Where the case involves fraudulent filings, the registrar would not normally expect to receive any replacement filings. In the case of factually inaccurate documents he would usually expect a replacement document to correct the register.

Where any material which had legal consequence has been removed from the register, under this process, any person appearing to the court to have sufficient interest can apply to the court for such consequential orders that appear just with respect to the legal affect (if any) to be accorded to the material by virtue of it having appeared on the register.

12. Rectification of the register under court order (Sections 1096 and 1097)

The registrar must remove from the register any material:

that derives from anything that the court has declared to be invalid or ineffective, or to have been done without the authority of the company or LLP; or
that a court declares to be factually inaccurate, or to be derived from something factually inaccurate, or forged; and
that the court directs to be removed from the register.
However the court cannot use this power to rectify where the court has other specific powers to deal with the matter, for example, under provisions of Part 15 of the Act relating to the revision of defective accounts, or sections 873 and 888 (rectification of the register of charges).

The court order must specify what the registrar must remove from the register and indicate where on the register it is.
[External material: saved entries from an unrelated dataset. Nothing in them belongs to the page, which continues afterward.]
## ZrSnTe3 (Fddd, #70), temperature: 600, bands: hse06, carriers: holes, doping: 19
phonons at Γ and the response to a field (r²SCAN) results
static dielectric constant ε_s (AMSET input): 32.7

## CaNd3Sc4Te8 (R3m, #160)
r2SCAN results
shear elastic modulus: 32 GPa
Young's modulus E: 82 GPa

## DyScHfRu3 (P4mm)
r2SCAN results
intrinsic resistivity at 300 K: 5.7 μΩ cm

## Y2Si7O2 (R-3m, #166)
r2SCAN results
formation energy: -1.25 eV atom⁻¹

## K2HfTe2Cl (P63/mmc, #194)
r²SCAN+rVV10 results
remark: the magnetic order is undecided
maximum atomic magnetic moment μ_max: 0.09 Bohr magnetons
μ_0M: 0.01 T
absolute value of the spin polarization at E_F: 17 %
energy of the lowest non-ferromagnetic order relative to the ferromagnetic state: 1 meV per magnetic atom

## InAlSb2 (P-4m2, #115), temperature: 300
Boltzmann equation in r²SCAN+rVV10 results
r²SCAN+rVV10 κ_l,avg at T = 300 K: 15.7 W/m·K
lowest principal lattice thermal conductivity at 300 K from the phonon Boltzmann equation with r2SCAN force constants: 13.17 W/m·K
anisotropy factor κ_lat(max)/κ_lat(min) at T = 300 K from the BTE with the r2SCAN meta-GGA: 1.29
⟨Γ/ω⟩ (phonon BTE, r2SCAN, 300 K): 0.57 %
off-diagonal share of the lattice thermal conductivity at 300 K from r2SCAN Boltzmann transport: 0.16 %

## InWO4 (Pnma), start: r²SCAN
G₀W₀@r²SCAN results
minimum direct gap from r²SCAN-based G₀W₀: 5.39 eV
energy difference between the lowest direct and fundamental quasiparticle gaps (G₀W₀, r²SCAN starting point): 0.10 eV

## Na2Li2Ca8BiSb3O4 (Pmmm, #47), carriers: both
HSE06 with spin-orbit coupling where it matters, over all directions results
electron effective mass m*: 0.20 mₑ

## Lu3Cu6ScIn2O12 (P-31m, #162)
r²SCAN+U results
formation energy: -2.24 eV atom⁻¹

## K3BaHf2W2O12 (P-4m2, #115)
r²SCAN+rVV10 results
a-axis plasma energy ħω_p: 2.69 eV
ħω_p,b: 2.69 eV
ħω_p,c: 2.72 eV
free-carrier plasma frequency along the direction where it is highest: 2.72 eV

## KBC5 (P-6m2, #187), carriers: electrons
HSE06 results
smallest principal electron effective mass (HSE06): 0.11 mₑ
m_e* (HSE06, heaviest direction): 12.17 mₑ
assured m*_DOS,e (HSE06): 0.92 mₑ
n-type Fermi surface complexity factor N_v*K* from HSE06: 15.4
assured n-type complexity factor calculated with the HSE06 hybrid functional: 12.9
minimum vertical separation between the two lowest conduction bands near the CBM (HSE06): 0.00 eV

## NaLaAl4Si4 (P-3m1, #164)
r²SCAN, with independent particles results
k_film(365 nm): 2.72
365 nm refractive index (RI) of the film: 3.93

However the court must not order the removal of material whose registration had legal consequences for the company or LLP as appropriate.

its formation;
a change of name;
its re-registration (applies to companies only);
its becoming or ceasing to be a Community Interest Company (applies to companies only);
a reduction of capital (applies to companies only);
a change of registered office;
the registration of a charge, and
its dissolution.
The court can direct the removal a person's registered service address for the purposes of section 1140 of the Act.

However, the court can only order removal in cases where the registration had legal consequences for the company or LLP if it is satisfied that:

the presence of the material has caused, or may cause, damage to the company or LLP; and
the company’s or LLP’s interest in removing the material outweighs the interest of any other person in the material continuing to appear on the register.
The court may also direct that:

the registrar must remove any note on the register which relates to the material which is the subject of the order;
the registrar shall not make available for public inspection the order itself;
the registrar shall make no note on the register as a result of the order; or
any such note is restricted to the matters specified by the court.
The court may only make such directions if it is satisfied that:

the presence of the note or an unrestricted note or the availability of the court order on the register may cause damage to the company or LLP; and
the company’s or LLP’s interest in non-disclosure outweighs the interests of any other persons in disclosure.